* Prompt
In the records below, please retype word for word every line from the one containing "HfSn3O8, P-42m, external" through the final one, both included, and nothing else.
Provided records START
DFT results

r2SCAN+rVV10//rev-vdW-DF2 predicts that the reaction CH3CHCH* → CH3CCH* + H* on Mo(110) (remark: not checked against measurements) has a reaction energy E<sub>rxn</sub>, non-interacting separate adsorbates of -1.30 eV.
RPBE//rev-vdW-DF2 gives CHCHCCH<sub>2</sub>O(ads) → CCHCCH<sub>2</sub>O(ads) + H(ads) on the Ru(10-11) surface (remark: not checked against measurements) a reaction energy E<sub>rxn</sub>, non-interacting separate adsorbates of -0.06 eV.
HSE06-D3(BJ)//r2SCAN+rVV10 predicts that the etch step (*O)2Si(CH3)2 + HF(g) + NH3(g) → (*O)2SiF(CH3) + CH4(g) + NH3(g) (HF replacing CH3, with NH3 as the proton's relay) on amorphous SiO<sub>2</sub> surface bearing 4.1 Si-CH<sub>3</sub> groups per square nanometer (Si site with initial bond lengths Si-O 1.64, 1.65 Å and Si-C 1.84, 1.85 Å, breaking the 1.84 Å bond, 1.45 nm² cell) (remark: not checked against measurements; may include the release of crowding strain; one patch of a glass that a learned potential made; one site of one small amorphous model) has an E(separated products) − E(separated reactants) of -1.84 eV and a ΔE (separated reactants → adsorbed products) of -2.26 eV.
Computed values

Formula  Space group  System  Method  Remark  Electron affinity [eV]  expt.
Cd2ZnSSe2  I-4m2  (100) surface, 10.5 Å film  r2SCAN+D3(BJ)  -  4.08  -
zinc-blende ZnO(110) slab  -  9.7 Å film  DFT-PBEsol  -  4.91  ZnO (P63mc): electron affinity 4.5 eV
AsSbSTe2  -  neutral S vacancy in a sheet, under +1.5% of biaxial strain in its plane, 35-atom cell  DFT-PBEsol  doubtful  4.95  -
MgHg₂Te₃(100) slab  I4̄m2  4.6 Å film  HSE06@PBE  -  3.53  -
InGaAlAs₃(112̄0) slab  P3m1  8.1 Å film  DFT-PBEsol  -  4.08  -
Ga2SeS  -  sheet  RPBE  doubtful  3.90  -
Cd4SeTe3  Cm  (010) surface, 11.5 Å film  DFT-PBEsol  -  4.17  -
MgZn₂O₃(112̄0) slab  P3m1  9.7 Å film  PBE+D3(BJ)  -  4.05  -
Bi₂Sb₄Te₉  -  two-dimensional crystal  DFT-PBEsol  -  4.37  -
Ga₂AlAs₃(010) slab  Imm2  18.1 Å film  DFT (LDA)  -  4.31  -
layered hexagonal aluminum nitride(0001) slab  -  12.6 Å film  DFT-PBEsol  -  1.92  AlN (wurtzite, P63mc): electron affinity 1.9 eV (298 K)
Janus PtSSe  -  two-dimensional crystal, 2 layers  DFT (LDA)  doubtful  5.58  -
Calculated properties

Formula, Space group, System, Method, Remark, Result, lab value
ScInN2, P3m1, external pressure of 5 GPa, TASK, -, computed smallest direct gap 2.514 eV, -
InSe, -, "sheet, +3% biaxial strain in its plane", HSE06@PBE, -, electron affinity 3.5 eV, -
SnSi3O8, C2/m, external pressure of 9 GPa, PBEsol, -, computed smallest direct gap 3.709 eV, -
HfZrO4, -, "atomically thin sheet, -1% in-plane uniaxial strain perpendicular to the shortest lattice vector", PBE, -, ionization potential 7.9 eV, -
ScVAs2, R-3m, +1.6% (0001) biaxial strain, revPBE, -, density of states within about 0.2 eV of the Fermi level 0.909 states/eV per atom; mean Fermi velocity 2.134 10⁵ m/s; spin polarisation near the Fermi level 78.11 %; largest spin moment on one atom 1.646 μB, -
VSnS4, C2/m, -, PBE+D3(BJ), -, magnetic moment 0.1 μB/atom, -
PbTiO3, Pm-3m, external pressure of 5 GPa, PBEsol, -, lattice constant a 3.887 Å; density 8.569 g/cm³; mean distance to the nearest neighbour 2.104 Å, "PbTiO3 (cubic, Pm-3m) at ambient pressure: a = 3.97 Å; PbTiO3 (macedonite, tetragonal, P4mm) at ambient pressure: density 7.82 g/cm³ (natural mineral)"
RuRhCo2Al4, Pmm2, "+1.6% uniaxial strain along [010], other dimensions held", PBEsol, -, mean distance to the nearest neighbour 2.486 Å; shortest distance from Rh to its first shell of neighbours 2.512 Å; longest distance from Rh to its first shell of neighbours 2.989 Å, -
L10 MnGa, P4/mmm, -, PBE, -, density of states within about 0.2 eV of the Fermi level 0.470 states/eV per atom; mean Fermi velocity 5.244 10⁵ m/s; spin polarisation near the Fermi level -27.77 %; largest spin moment on one atom 2.464 μB, -
cubic BN, -, "+2% equibiaxial strain in (001), other strain components zero", PBE+D4, -, "energy relative to the unstrained cell 13.41 meV/atom; mean in-plane stress, positive in tension 18.04 GPa", -
WMoS2Se2, P-6m2, -0.75% uniaxial strain along [1-100], PBE+D3(BJ), doubtful, mean electronic relative permittivity 13.04; long-wavelength refractive index (mean over directions) 3.612, -
Bi2CoAlO6, Pmm2, -, r²SCAN+rVV10, not the ground state, magnetic moment 0.4 μB/atom, -
CuInO2, P4/mmm, external pressure of 12 GPa, PBE, -, volume 11 Å³/atom, CuInO2 (R-3m) at ambient pressure: volume 13.60 Å³/atom (diffraction)
Sn4SiGe3, P3m1, -1.5% (0001) biaxial strain, LDA, -, "density of states within about 0.2 eV of the Fermi level 0.104 states/eV per atom; energy relative to the unstrained cell 4.872 meV/atom; mean in-plane stress, positive in tension -1.974 GPa", -
HfSn3O8, P-42m, external pressure of 4 GPa, revPBE, -, computed smallest direct gap 1.389 eV, -
Sb, Pm-3m, external pressure of 0.5 GPa, RPBE, -, elastic constant C44 11.72 GPa, -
With HSE06, we obtain for complex of one oxygen vacancy and 2 hydrogen atoms near the a-HfO2/a-InGa3Zn2O8 interface (2.5 Å deep in a-InGa3Zn2O8, measured from interface 1) (remark: one site in one model; includes a wider rearrangement of the stack; not checked against measurements) an energy gained by binding 2 separate interstitial H atoms from 4.9 Å into a-InGa3Zn2O8 (positive if bound), EF at the bottom of the a-InGa3Zn2O8 conduction band of -0.22 eV.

First-principles data

formula  space group  theory  lightness (L*)  redness (a*)  color parameter b*  chroma C*
Zr5SnSi2  I4/mcm  DFT (r2SCAN)  74  0.00  3  3
Hf3Pt4Si4  Immm, no. 71  DFT (r2SCAN)  74  1  1  2
Pd2Au3Ga2  C2/m  DFT (r2SCAN)  78  4  5  7
LaNiAsO  P4/nmm  DFT (r2SCAN)  62  1  0.00  1
LaNi2Ir  R-3m, no. 166  DFT (r2SCAN)  80  2  3  3
CaPtCd  Pnma, no. 62  DFT (r2SCAN)  78  2  2  2
Y4ScAl2  R-3m, no. 166  DFT (r2SCAN)  74  4  3  5
Pd5Te  C2/m  DFT (r2SCAN)  80  1  6  6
Provided records END
* Problem solution
HfSn3O8, P-42m, external pressure of 4 GPa, revPBE, -, computed smallest direct gap 1.389 eV, -
Sb, Pm-3m, external pressure of 0.5 GPa, RPBE, -, elastic constant C44 11.72 GPa, -
With HSE06, we obtain for complex of one oxygen vacancy and 2 hydrogen atoms near the a-HfO2/a-InGa3Zn2O8 interface (2.5 Å deep in a-InGa3Zn2O8, measured from interface 1) (remark: one site in one model; includes a wider rearrangement of the stack; not checked against measurements) an energy gained by binding 2 separate interstitial H atoms from 4.9 Å into a-InGa3Zn2O8 (positive if bound), EF at the bottom of the a-InGa3Zn2O8 conduction band of -0.22 eV.

First-principles data

formula  space group  theory  lightness (L*)  redness (a*)  color parameter b*  chroma C*
Zr5SnSi2  I4/mcm  DFT (r2SCAN)  74  0.00  3  3
Hf3Pt4Si4  Immm, no. 71  DFT (r2SCAN)  74  1  1  2
Pd2Au3Ga2  C2/m  DFT (r2SCAN)  78  4  5  7
LaNiAsO  P4/nmm  DFT (r2SCAN)  62  1  0.00  1
LaNi2Ir  R-3m, no. 166  DFT (r2SCAN)  80  2  3  3
CaPtCd  Pnma, no. 62  DFT (r2SCAN)  78  2  2  2
Y4ScAl2  R-3m, no. 166  DFT (r2SCAN)  74  4  3  5
Pd5Te  C2/m  DFT (r2SCAN)  80  1  6  6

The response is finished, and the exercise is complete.